> _Work task_: According to the text on same-sex marriage below, how long have the writer's friends Blair and Ivan been together?

> _Extract provided_:
+===+
I do think too that you criticize other people for not producing evidence or proof in support of same-sex marriage, while at the same time making sweeping presumptions of your own - such as the rather bizarre presumption that men and women are just happy and harmonious after marriage. My parents divorced each other twice and my mother is going through her third divorce with my stepfather. My good friends Blair and Ivan however, who've been together for 11 years now in true happiness and harmony, haven't been given the right to have even ONE wedding. Where's the justice there? And also, what kind of harmonious happy hope do you think WE had? I would have bloody LOVED to have a second mother, or a second father. It probably would have made for less conflict at home. People of the same gender seem to understand each other better.
Another thing, about the purpose of marriage and the meaning of marriage. Do you really so naively assume that marriage has just ALWAYS meant the same thing to everyone throughout the centuries? It used to be that divorce was unthinkable, and was an affront to the sanctity of marriage - this has now changed. having children outside of wedlock was considered an abomination - this has now (mostly) changed. Living together before marriage used to be unacceptable - this has now changed. If you think for ONE SECOND that marriage hasn't ALREADY changed beyond all recognition, then you're just being plain ignorant. And denying it now to people who are in loving, committed relationships, on the grounds of "tradition" is nothing but fascism and hypocrisy!
I've always wondered about this word "encouraged" when it comes to homosexuality. I mean...it just makes no sense. I have never ever in my life heard of anyone encouraging someone else to be gay. I've heard people encouraging ALREADY gay people to be open and come out...but is that "encouraging people to be gay"? I certainly don't remember making a choice about it. It seems to me that it's always straight people telling us that being gay is a choice. And yet, none of them can ever tell us when it was THEY chose to be straight. Funny that, isn't it? I mean, I remember making many choices in my life. July 27th 2011, I was sitting in Wagyu Lounge in Hong Kong (a popular restaurant), deciding between a steak or lobster salad, and I remember distinctly choosing the steak because it was my first night in HK and I should just go all out and enjoy it. That was around 7:40pm. Now, how is it I remember this choice like it was yesterday (as well as every other meal i had in HK during that 3-day jaunt), but not making such a life-changing choice as "being gay" - oh yes, I thought, that sounds fun, I'll be gay. Do explain this curious phenomenon - and perhaps enlighten us as to when it was you decided to be straight.
+===+
> _Given entries_:
Estimates from a network trained on simulations for real and hypothetical materials (not simulated directly):

Within ML-r²SCAN+rVV10 with HSE06 band edges, P63/mmc Cr2AlC(0001) on R-3 CrI3(0001) (remark: this method failed a lab check) is found to have a Schottky barrier to the conduction band of 0.57 eV.
Within ML-r²SCAN+rVV10 with HSE06 band edges, the In(101)/K$_2$MgH$_4$(001) interface, lattice match 2 (remark: this method failed a lab check) is found to have a Schottky barrier to the conduction band of 2.27 eV.
the Tm(10$\bar{1}$0)/BeO$_2$H$_2$(101) interface was studied in ML-r²SCAN+rVV10 with HSE06 band edges (remark: this method failed a lab check; 4f levels left out), where its Schottky barrier to the conduction band equals 1.55 eV.
Fm-3m Al(100) on F-43m BeSe(100) was studied in ML-r²SCAN+rVV10 with HSE06 band edges (remark: this method failed a lab check), where its Schottky barrier to the conduction band equals 1.74 eV.
the SrTl(110)/tetragonal BaTiO$_3$(100) interface was studied in ML-r²SCAN+rVV10 with HSE06 band edges (remark: this method failed a lab check), where its Schottky barrier to the conduction band equals 0.06 eV.
the DyH$_2$(111)/MgTe(10$\bar{1}$0) interface was studied in ML-r²SCAN+rVV10 with HSE06 band edges (remark: this method failed a lab check; 4f levels left out), where its Schottky barrier to the conduction band equals 0.86 eV.
Within ML-r²SCAN+rVV10 with HSE06 band edges, the Zr$_5$Te$_6$(11$\bar{2}$0)/BaSrTi$_2$O$_6$(100) [perovskite (110)] interface (remark: this method failed a lab check) is found to have a Schottky barrier to the conduction band of 0.02 eV.
the Co$_2$MnGe(110)/AlP(110) interface was studied in ML-r²SCAN+rVV10 with HSE06 band edges (remark: this method failed a lab check), where its Schottky barrier to the conduction band equals 0.43 eV.
the TbHg(110)/CsAgO(100) interface was studied in ML-r²SCAN+rVV10 with HSE06 band edges (remark: this method failed a lab check; 4f levels left out), where its Schottky barrier to the conduction band equals 0.35 eV.
Within ML-r²SCAN+rVV10 with HSE06 band edges, the ZrRu(110)/GaSb(110) interface (remark: this method failed a lab check) is found to have a Schottky barrier to the conduction band of 0.29 eV.
Within ML-r²SCAN+rVV10 with HSE06 band edges, Immm Nb3B4(001) on P4mm BaTiO3(100) (remark: this method failed a lab check) is found to have a Schottky barrier to the conduction band of 0.26 eV.
Within ML-r²SCAN+rVV10 with HSE06 band edges, Pm-3m NbIr3(100) on P4/nmm BiOCl(001) (remark: this method failed a lab check) is found to have a Schottky barrier to the conduction band of -0.26 eV.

Output of a DFT surrogate for real and hypothetical materials (not first-principles results):

* t-ZrO2 (001) on a ZnSiN2 (010) substrate: ML-r²SCAN+rVV10 minimum interfacial distance 1.69 angstrom
* TiZn3 on c-BN(001): ML-r²SCAN with HSE06 band edges (remark: this method failed a lab check) hole Schottky barrier 2.70 eV
* Zr2Mn2Al in Cmmm: ML-DFT-r2SCAN intensity reflection coefficient at 550 nm 54.1 %
* Be6Rh5Sn in Immm, #71: ML-DFT-r2SCAN imaginary dielectric function ε_2 (interband only) at 1.5 eV 24.5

Learned estimates of DFT results.

Calculations on amorphous B76Al24 oxynitride with 5% N with ML-r2SCAN meta-GGA (remark: a learned potential made the glass) yield a static dielectric constant of 4.33.

Calculations on amorphous Hf69N24Ba7 oxide with ML-r2SCAN meta-GGA (remark: a learned potential made the glass) yield a static dielectric constant of 17.1.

Output of a DFT surrogate for real and hypothetical materials (not calculations).

Task: estimate the ML-RPBE result for the (150) facet of ordered TiGe₀.₅Si₁.₅ in C222₁.
Answer: ΔE_H (RPBE) -0.2 eV

Q: What does ML-r²SCAN+rVV10 give for a Ti₂N(111)/FeAs₂(101) junction, lattice match 2 (remark: this method failed a lab check)?
A: The work of separation is 4.0 J/m².

Task: estimate the ML-DFT-r2SCAN result for the (211) facet of B₆O₁₂W in Pnnm.
Answer: ionization potential 8.0 eV

Task: estimate the ML-r²SCAN+rVV10 result for amorphous Si₁₄.₆Ta₁₀.₇Zn₉.₄O₆₅.₃ (remark: a learned potential made the glass).
Answer: dens. 4.9 g cm⁻³

Task: estimate the ML-r²SCAN+rVV10 result for Pb2SiO4 in R3.
Answer: estimated band gap 3.2 eV

Q: What does ML-r²SCAN, quasi-harmonic to first order give for C₃Cr₄Ga₃V₂ in C2/c?
A: The mean linear thermal expansion coefficient at room temperature from r2SCAN is 9 ppm/°C.

Task: estimate the ML-r²SCAN+U result for O₄V₂Zn in I4̄.
Answer: hole effective mass m_h* 7 m0

Task: estimate the ML-r²SCAN+rVV10 with HSE06 band edges result for Ir(001) on NaCl(001) (rock salt structure).
Answer: electron Schottky barrier 3.2 eV

Q: What does ML-DD-RSH-CAM give for Nb at the Mo position in P-Cu₂MoS₄ (remark: further charges may be stable)?
A: The acceptor ionization energy (0/-) is 0.8 eV.

Q: What does ML-DFT-r2SCAN give for Sr3(BO3)2 in R-3c?
A: The estimated band gap is 5.1 eV.

Q: What does an ML model of a learned potential give for amorphous silicon-antimony-tellurium-sulfur (18 at.% Si, 14 at.% Sb, 11 at.% Te and 57 at.% S)?
A: The dens. is 2.9 g cm⁻³.

Q: What does ML-DFT-r2SCAN give for the palladium–zirconium anti-site defect pair in B33 PdZr (charge: 0)?
A: The swap energy ΔE_swap for two nearby atoms is 2.5 eV.

Q: What does ML-DFT-HSE06 give for W on the Sn site in Ag₆Se₈SnW in F4̄3m (remark: further charges may be stable)?
A: The charge-state transition level (+/0) referenced to the VBM is 0.6 eV.

Task: estimate the ML-r²SCAN+rVV10 result for ordered Ho₁₀Se₉.₅S₉.₅ in P6₃.
Answer: rigidity modulus 38 GPa

Task: estimate the ML-r²SCAN+rVV10 result for CaTiO₃(001) (orthorhombic perovskite structure) covered by K(110) (remark: this method failed a lab check).
Answer: work of separation 0.7 J/m²

Q: What does ML-DFT-r2SCAN give for the (110) facet of CrSc₁₆Zn₄₇ in I4/mmm?
A: The surface energy is 1.4 J/m².

Q: What does ML-DFT-HSE06 give for the (001) surface of LaCo2AlO5 in Cmcm (from the bulk band edges)?
A: The ionization potential is 5.5 eV.

Q: What does an ML model of a dielectric-dependent hybrid with spin–orbit coupling give for the interface of LaAlₓIn₁₋ₓO₃ (x = 0.5) with La₀.₅Y₀.₅Al₀.₂₅Sc₀.₇₅O₃, pseudomorphic on K₀.₅Ag₀.₅NbO₃(001) (remark: this method failed a lab check)?
A: The band offset CBM(La₀.₅Y₀.₅Al₀.₂₅Sc₀.₇₅O₃) − CBM(LaAl₀.₅In₀.₅O₃) is 0.1 eV.

Task: estimate the ML-r²SCAN and HSE06 result for BaGa₂O₆Te in C2/c.
Answer: static dielectric constant ε_0 11

Task: estimate the ML-HSEsol result for Br₂ClPZn₃ in Pm.
Answer: high-frequency dielectric constant 4.2

Task: estimate the ML-HSE06 with spin-orbit coupling where it matters, averaged at 300 K, over all directions result for Al₂GeN₄Zn in P4̄2m.
Answer: direction-averaged hole mass from HSE06 1.2 m0

Q: What does ML-DFT-r2SCAN give for RhSrZn₄ in Pbca?
A: The enthalpy of formation is -0.3 eV per atom.

Task: estimate the ML-DFT-r2SCAN result for F₃FrHg in Pm3̄m.
Answer: static dielectric constant ε_0 12

Task: estimate the ML-DFT-r2SCAN result for the holmium–boron anti-site defect pair in B₂Co₂CuHo in Cmmm (charge: 0).
Answer: swap energy ΔE_swap for two nearby atoms 6.0 eV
Learned estimates of DFT results

a-Ge–As–Te–Se (5 at.% Ge, 21 at.% As, 22 at.% Te and 52 at.% Se) | an ML model of a learned potential | mass density (ρ) 4.58 g/cc
amorphous La73Si15Ti12 oxynitride with 31% N | an ML model of a learned potential | mass density (ρ) 5.56 g/cc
# A fitted model's guesses for materials that may not exist (not calculations)

We ran ML-r²SCAN on BPaRh₆ [P1, triclinic] and found that its cohesive energy is 6.12 eV/atom.
We ran ML-r2SCAN shifted to the HSE06 gap on Li₄YMnCrO₈ [P1, triclinic] and found that its optical absorption coefficient for vertical transitions at a wavelength of 589 nm is 0.0 per μm.
We ran ML-HSE on Ra4IrO6 [P-3] and found that its DOS effective mass m*_DOS (holes) is 3.65 m_e.
We ran ML-r2SCAN+rVV10 on RaCdIn₄Se₄S₄ [F-43m, cubic] and found that its total magnetic moment per atom is 0.000 Bohr magnetons per atom.
When Li2AgVS4 [P-42m] is calculated with ML-r2SCAN+rVV10 and r2SCAN, the maximum thickness-shear-mode (TSM) coupling coefficient k² is 1.4 %.
When intermetallic Y₃PdGa₅ [P-62m, hexagonal] is calculated with ML-r²SCAN, the ε_2 at 1.25 eV excluding the intraband (Drude) term is 26.8.
When Ba₃LaBiTe₆ (barium lanthanum bismuth telluride) [R-3c, rhombohedral] is calculated with ML-r2SCAN+rVV10, the phonon free energy at 600 K is -263 meV per atom.
We ran ML-r2SCAN with spin–orbit coupling on KInGeCl₆ [P-31c, trigonal] and found that its spin-splitting strength α in the conduction band is 0.0000 eV Å.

At the ML-r2SCAN meta-GGA level, crystalline MoTaN2/Al2O3 (remark: a learned potential made the glass; this method failed a lab check) shows an effective workfunction Φ_eff of 4.86 eV.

A fitted model's guesses for materials that may not exist

With ML-r2SCAN+rVV10, we obtain for I4/mmm BaO2(001) on P-3m1 BaMg2As2(0001) (remark: this method failed a lab check) a work of separation of 0.86 J m-2. With ML-r²SCAN, we obtain for a NbB2/ZnTe(110) Schottky junction a specific interface energy γ_i of 1.39 J m-2.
Ga6Nb5P (space group C2/m); ML-r2SCAN meta-GGA; α_s (opaque sample) 43.1 %
Se₂RuFe₆ (space group Pbam, orthorhombic); ML-r2SCAN meta-GGA; α_s (opaque sample) 43.8 %
Ba₂TaPt₂In₃ (space group Amm2, orthorhombic); ML-r2SCAN meta-GGA; α_s (opaque sample) 44.0 %
MgNbSn3 (space group C2/m); ML-r2SCAN meta-GGA; α_s (opaque sample) 40.6 %
Nb12In3Fe6Si2W (space group P41); ML-r2SCAN meta-GGA; α_s (opaque sample) 39.8 %
ZrNiC (space group P-62m); ML-r2SCAN meta-GGA; α_s (opaque sample) 50.0 %
Mg₂MnN (space group Cmcm, orthorhombic); ML-r2SCAN meta-GGA; α_s (opaque sample) 52.6 %
Sc₃Rh₄Si (space group P4/mmm, tetragonal); ML-r2SCAN meta-GGA; α_s (opaque sample) 45.8 %
TiNiPtGa (space group F4̄3m, cubic); ML-r2SCAN meta-GGA; α_s (opaque sample) 47.8 %
Tb₃HfS₆ (space group Pnnm, orthorhombic); ML-r2SCAN+rVV10; α_s (opaque sample) 74.8 %
YReSn6 (space group Amm2); ML-r2SCAN meta-GGA; α_s (opaque sample) 37.6 %
MgRuGaSi (space group P4̄, tetragonal); ML-r2SCAN meta-GGA; α_s (opaque sample) 52.1 %
BaAu₄As₃ (space group P4/mmm, tetragonal); ML-r2SCAN meta-GGA; α_s (opaque sample) 46.0 %
LaPd3Zr9 (space group C2/m); ML-r2SCAN meta-GGA; α_s (opaque sample) 37.1 %
CrNi₅ (space group P6̄2m, hexagonal); ML-r2SCAN meta-GGA; α_s (opaque sample) 31.9 %
Zn2FeSn3 (space group Cmcm); ML-r2SCAN meta-GGA; α_s (opaque sample) 32.5 %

## Sc6V3Ru2O9 in Cmcm
ML-r²SCAN, quasi-harmonic to first order results
r²SCAN orientation-averaged coefficient of linear thermal expansion at 300 K: 7.7 ppm/K

## Cs2LiYInCF13 in Fm-3m
ML-r²SCAN, quasi-harmonic to first order results
r²SCAN orientation-averaged coefficient of linear thermal expansion at 300 K: 29.5 ppm/K

## ZnGeAsP in I212121
ML-r²SCAN, quasi-harmonic to first order results
r²SCAN orientation-averaged coefficient of linear thermal expansion at 300 K: 6.7 ppm/K

## Hf2Be2Al4As3N5 in P212121
ML-r²SCAN results
αV/3 at 300 K: 4.5 ppm/K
+===+
> _Task response_: They have been together for 11 years.